Applied knowledge is the act of learning through hands-on experiences. It is a concept that takes education out from behind the desk creating classroom communities of practice. In communities of practice, individual and shared meaning moves beyond the school into community and society. Learning, as a dynamic process, therefore becomes ever changing responding to the dynamics of our ever-changing world. An applied learning journey leads to a very different classroom experience from the test driven, direct instruction models that most teachers are forced to adopt through policy mandates. Our ability to be engaged citizens of the world is not based in filling in a bubble on a standardized test.

Our ability to be citizens, actively engaged in our society, advocating for continuous learning, and improvement of our society is based on critical thinking skills. Our ability to make moral decisions that support a societal greater good is found in a consciousness that is both deeply personal and inherently social. 

Our greatest challenge in education lies in the development of critical thinking. When critical thinking is minimized by standardization of education, it begins to wear down our concept of community. Our sense of community is further eroded by our ability to customize our experiences. Customization of experiences further undermines critical thinking as we further weaken a muscle that never needs to negotiate counter-narratives to our beliefs.

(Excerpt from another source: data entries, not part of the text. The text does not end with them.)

# Predictions of a model fitted to DFT

film of TiCu₂Al on aluminum phosphide (110) / ML-r²SCAN / γ_int 1.10 J/m^2
Si₆₁Sb₃₁Se₈ glass / ML-HSE (remark: a learned potential made the glass) / estimated bandgap energy with band tails omitted 1.59 eV
rubidium germanium triiodide (RbGeI₃) (space group P2₁2₁2₁), (100)-oriented surface / ML-r²SCAN / ionization potential 5.93 eV
sodium metatantalate (NaTaO₃) (space group P4/mbm) / ML-r²SCAN / high-frequency dielectric constant ε∞ 4.71
Ti₂WZn (space group P4/mmm) / ML-r²SCAN / ωp 4.53 eV
Pt₂Te₃(0001) (space group R-3m) / ML-RPBE / DFT-RPBE OOH adsorption energy 4.64 eV
C₁₄H₁₅IO₄Zn (space group P-1) / ML-r2SCAN+rVV10 / CBM effective mass 6.7 m₀
As₂CuGe₃NbO₁₄ (space group C2) / ML-r²SCAN (remark: without LO-TO splitting) / top zone-centre optical mode 926 1/cm
film of MgIr₂ on 3C-SiC(001) / ML-r2SCAN with HSE06 band edges (remark: this method failed a lab check) / barrier height ΦBn 0.60 eV
junction between strontium zirconate and K₀.₅Na₀.₅Ta₀.₅Nb₀.₅O₃ on a (001) BaZrO₃ substrate / an ML model of a dielectric-dependent hybrid + SOC (remark: this method failed a lab check) / valence band lineup (SrZrO₃ measured from K₀.₅Na₀.₅Ta₀.₅Nb₀.₅O₃) -0.70 eV
zirconium silicon telluride/1L-ZrSe₂ contact / ML-r2SCAN+rVV10 with HSE06 band edges (remark: this method failed a lab check) / barrier height ΦBn 0.28 eV
GaN₃Sr₃ (space group P4/mmm), point defect Gaᵢ / ML-HSE (remark: further charges may be stable) / charge-state transition level (+/0) referenced to the VBM 1.01 eV
Ga₂Ge₅Ni₄(0001) (space group R-3m) / ML-RPBE / RPBE-calculated carbon adsorption energy ΔE_C* 4.00 eV
HIReTe (space group R3m) / ML-r2SCAN+rVV10 / valence-band hole effective mass 1.10 m₀
Ge₁₆Sb₂₄Se₆₀ glass / ML-r2SCAN+rVV10 (remark: a learned potential made the glass) / mass density (ρ) 4.81 g cm⁻³
CI₄K₅ (space group P-1) / ML-r²SCAN / B0 11.6 GPa
K3PtP2 (space group C2/c) / ML-r2SCAN+rVV10 / estimated energy gap 0.00 eV
junction between β-(AlₓIn₁₋ₓ)₂O₃ (x = 0.75) and β-Ga₂O₃ on a (−201) β-Al₁.₂₅Ga₀.₇₅O₃ substrate / an ML model of a dielectric-dependent hybrid + SOC (remark: this method failed a lab check) / valence band lineup (β-Al₁.₅In₀.₅O₃ measured from β-Ga₂O₃) 0.02 eV
In0.375Al0.625As0.8125P0.1875/In0.5625Al0.125Ga0.3125As on In0.25Ga0.75As(001) / ML-HSE06 + SOC (remark: this method failed a lab check) / valence band lineup (In₀.₃₇₅Al₀.₆₂₅As₀.₈₁₂₅P₀.₁₈₇₅ measured from In₀.₅₆₂₅Al₀.₁₂₅Ga₀.₃₁₂₅As) -0.40 eV
monolayer InSe on Ru(11-20) / ML-r2SCAN+rVV10 / unrelaxed work of adhesion 4.27 J/m^2
Si₀.₇₄Ba₀.₂Zr₀.₀₆O₁.₄₇N₀.₂₂ glass / ML-r2SCAN with HSE06's shift (remark: a learned potential made the glass; this method failed a lab check) / estimated Tauc gap 5.12 eV
F₁₀K₂Na₂PbSn (space group Cmcm) / ML-r2SCAN+rVV10 / estimated energy gap 5.05 eV
DyPtGa (space group Pnma), (211) surface / ML-r²SCAN / γ_surf 1.36 J/m^2
La12ZnIn5 (space group Immm) / ML-r²SCAN / estimated energy gap 0.00 eV
barium diselenide (BaSe₂) (space group C2/c), point defect N(Se) / ML-r2SCAN+rVV10 with HSE06 band edges (remark: further charges may be stable) / charge-state transition level (0/−) referenced to the VBM 1.23 eV
O₆Th₂Zr(0001) (space group P-3m1) / ML-r²SCAN / ionization potential 6.10 eV
film of YIn₃ on 4H-SiC(0001) / ML-r2SCAN with HSE06 band edges (remark: this method failed a lab check) / barrier height ΦBn 1.24 eV
Cl₈Cs₆Pb (space group R-3) / ML-r2SCAN+rVV10 / CBM effective mass 3.1 m₀
95.3ZrO₂·4.7La₂O₃ glass / ML-r2SCAN+rVV10 (remark: a learned potential made the glass) / elastic modulus 133 GPa
AlCGeN (space group R3m), temperature: 300 / ML-r²SCAN / lattice contribution to the thermal conductivity at room temperature (directional average, single isotope per element, r2SCAN + BTE) 226 W m-1 K-1
I₆Pb₅S₂ (space group C2/m), neutral point defect V(Pb), Pb-rich chemical potentials / ML-r2SCAN+rVV10 / energy of formation 2.81 eV
Fm-3m Cu(100) on F-43m ScSnSb(110) / ML-r2SCAN+rVV10 with HSE06 band edges (remark: this method failed a lab check) / barrier height ΦBn 0.45 eV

Our ability to respect differences, negotiates meaning, and acknowledges the deeply personal nature of each person’s experiences, within a social content is one of the foundations for lasting change/citizenship.  When we dichotomize an issue to two polar opposites, we loose perspective. Polarization is the opposite of critical thinking – it is the unexamined acceptance of a belief.

In this season of divisiveness, take some time to work with a child to engage in activities that offer opportunities to build critical thinking skills. Ask questions, provide enough time for answers to be formed, reflect deeply on what was said, and respond with respect. While you may not agree on the outcome, you will have engaged in a deeply personal and inherently social learning process together – a vital step in the building of a better society.